During WWI, men considered too afraid to enlist were given white feathers by those disapproving of their cowardice. Also common were boys too young to join up lying about their ages so they could experience the excitement of battle. Then there were the hundreds who were killed for desertion and cowardice in the face of the enemy. These young men suffered from PTSD, an ailment not understood or acknowledged until well after the war was over.

A cast of nine tells the story of 16-year-old Harry Briggs, who cheerfully joins up to escape humdrum village life, and his sister Georgina’s search for the truth of what really happened to her kid brother out on the front. Whilst trying to clear his name, she discovers hidden secrets of her fellow Suffolk villagers, learning more than she bargained for. Spanning several decades and touching on a wide range of issues including homosexuality, shellshock, the class system and the reality of life in the trenches, The White Feather is an intimate, provincial musical with a sturdy first act and excellent music, that reflects the close-knit and often overbearing aspect of life in a small place during wartime. The second act, shorter but covering a much longer period of time, is rather choppy and introduces an interesting subplot but too late to for much development.

Abigail Matthews flawlessly leads as the kind but tenacious Georgina Briggs, supported by wonderfully mouthy best friend, Edith (Katie Brennan). It’s not all about the girls though; David Flynn as the conflicted lord of the manor Adam Davey is the most complex character of the lot and deserves more focus than the script gives him. Edward Brown, played by Zac Hamilton, has a couple of great scenes showcasing his emotional range. This is a great cast size for a musical: enough voices to give the larger numbers a punch, but not so large that some characters are relegated to the ensemble.
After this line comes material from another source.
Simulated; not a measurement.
{"formula": "CaYMn2O6", "space_group": "Pmc2_1", "property": "magnetic moments under pressure", "method": {"name": "r²SCAN+U (U = 1.7 eV on Mn), from cells of slightly less and more volume with the shape and atoms relaxed, at 0 K", "program": "dft", "known_error": "In our tests of r²SCAN on three strongly magnetic metals, the net moment's fall with pressure was within 12% of the measured one in two of them, but three times too small in YFe₂, and in 29 crystals whose d ln m/d ln V was 1 or more, another meta-GGA found no magnetic order in half, and typically differed by a factor of two in the rest."}, "notes": ["The remaining notes are on the crystal's structure and ground state.", "r²SCAN+U can choose the wrong magnetic order, or give one to a crystal that really has none."], "caution": "The crystal's structure or ground state is in some doubt; see the notes after the results.", "values": {"log_moment_slope_with_log_volume": 0.45, "hydrostatic_bulk_modulus_GPa": 185}, "structure": {"cell": {"a": 7.507, "b": 5.287, "c": 5.452}, "sites": [["Ca", "2a", 0, 0.2393, 0], ["Y", "2b", 0.5, 0.2626, 0.1098], ["Mn", "4c", 0.2469, 0.2469, 0.5511], ["O", "2a", 0, 0.3301, 0.5741], ["O", "2b", 0.5, 0.1592, 0.5253], ["O", "4c", 0.2154, 0.0517, 0.2497], ["O", "4c", 0.3035, 0.4579, 0.8424]], "relaxed_in": "r²SCAN+U (U = 1.7 eV on Mn)", "starting_structure": "a guess, made by putting other elements into another crystal's structure, and relaxing or resizing it with learned potentials"}, "ground_state": {"method": "r²SCAN+U", "program": "dft", "energy_above_hull_meV_per_atom": 0, "magnetic_order": "ferromagnetic"}, "notes_on_the_results": {"notes": ["With 2% less and more volume (steps of 0.02 in ln V), and the shape and atoms relaxed, in the same magnetic order, the pressure changes by +3.88 and −3.53 GPa, which is a bulk modulus of 185 GPa. Each 1% of volume changes a by 0.30%, b by 0.32% and c by 0.38%.", "The integral of the spin density's size, which is 0.78 μB per atom, changes by −0.86% when squeezed and by +0.93% when stretched, so d ln m/d ln V is 0.45. The net moment doesn't change.", "The remaining notes are on the crystal's structure and ground state.", "The crystal comes out as a metal with its U, which suits insulators: a U favours moments, and an order of charges or orbitals that would open a gap can be missed."]}, "run_times": {"this_property": ["r²SCAN+U relaxation in a fixed cell, 8 runs (20 atoms, 420 k-points, spin-polarised): from 87 s (3 steps) to 3.7 min (4 steps) on 16 vCPUs (Intel Xeon), summing to 19 min."]}}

A piano, violin and cello trio give the music richness but an acoustic, rural tone that beautifully suits the world of the musical. The book and music are well integrated and transitions from one to the other are mostly smooth. The act finales could stand to be a bit longer, but otherwise the music feels developed, albeit quite gentle. The book follows an evenly paced narrative arc for the first half, but several jumps feel choppy and disruptive after the interval. The programme helps with indicating the time leaps, but more could be added to the script and design to clarify them so the audience doesn’t have to regularly refer to the programme. The Adam Davey subplot could do with more than a single, brief reference in the first half in order to have greater plot integration later, but this could potentially detract from the main thread of Georgina’s quest for justice. Though the title can represent Harry’s perceived cowardice, there is little mention of the feather as a convention of the time. All of the focus points are worthy of presentation and add to the overall story, but perhaps the show is trying to do too much. Without lengthening it quite a lot, some aspects of the plot will remain under-developed.
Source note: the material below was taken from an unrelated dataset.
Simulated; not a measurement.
{"formula": "YCoZn4", "space_group": "Pmma", "property": "altermagnetism and spin splitting", "method": {"name": "r²SCAN", "program": "dft", "known_error": "Its classing of a given order agreed with a second analysis for all 137 antiferromagnets in our tests, so it is as sure as the calculated order and structure."}, "notes": ["The remaining notes are on the crystal's structure and ground state.", "r²SCAN puts the magnetic metals Cr, Fe and Co too low in energy beside many of their compounds, so one that has been made can seem unstable, most of all where that element is among its competing phases."], "caution": "The crystal's structure or ground state is in some doubt; see the notes after the results.", "values": {"is_altermagnet": false, "largest_spin_moment_within_a_sphere_μB": 0.89}, "structure": {"cell": {"a": 7.382, "b": 3.937, "c": 6.697}, "sites": [["Y", "2e", 0.25, 0, 0.3895], ["Co", "2e", 0.25, 0, 0.7859], ["Zn", "2a", 0, 0, 0], ["Zn", "2f", 0.25, 0.5, 0.0404], ["Zn", "4j", 0.063, 0.5, 0.6963]], "relaxed_in": "r²SCAN", "starting_structure": "a calculated one from the Alexandria database"}, "ground_state": {"method": "r²SCAN", "program": "dft", "energy_above_hull_meV_per_atom": 100, "magnetic_order": "antiferromagnetic"}, "notes_on_the_results": {"notes": ["In the calculated order, spins are opposed in all of the Co–Co pairs at 3.94 Å and in half at 4.67 Å. The real crystal's pattern can be another.", "It isn't an altermagnet, since a translation takes one spin's atoms to the other's, which makes the two spins' bands the same at every k-point. None of the orders that were searched is one.", "The remaining notes are on the crystal's structure and ground state.", "Only some starts reach its moments, and DFT often gives such a metal moments that the real one lacks, so this one's may not be real."]}}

With an engrossing first act, detailed and complimentary characters, The White Feather writers clearly Ross Clark and Andrew Keates have a gift for telling great stories. New musicals often disappear after their initial run, but this one is a mostly polished affair that deserves more development and larger houses. In the Union Theatre, it’s an emotionally charged, intimate experience not to be missed, even with its shortcomings.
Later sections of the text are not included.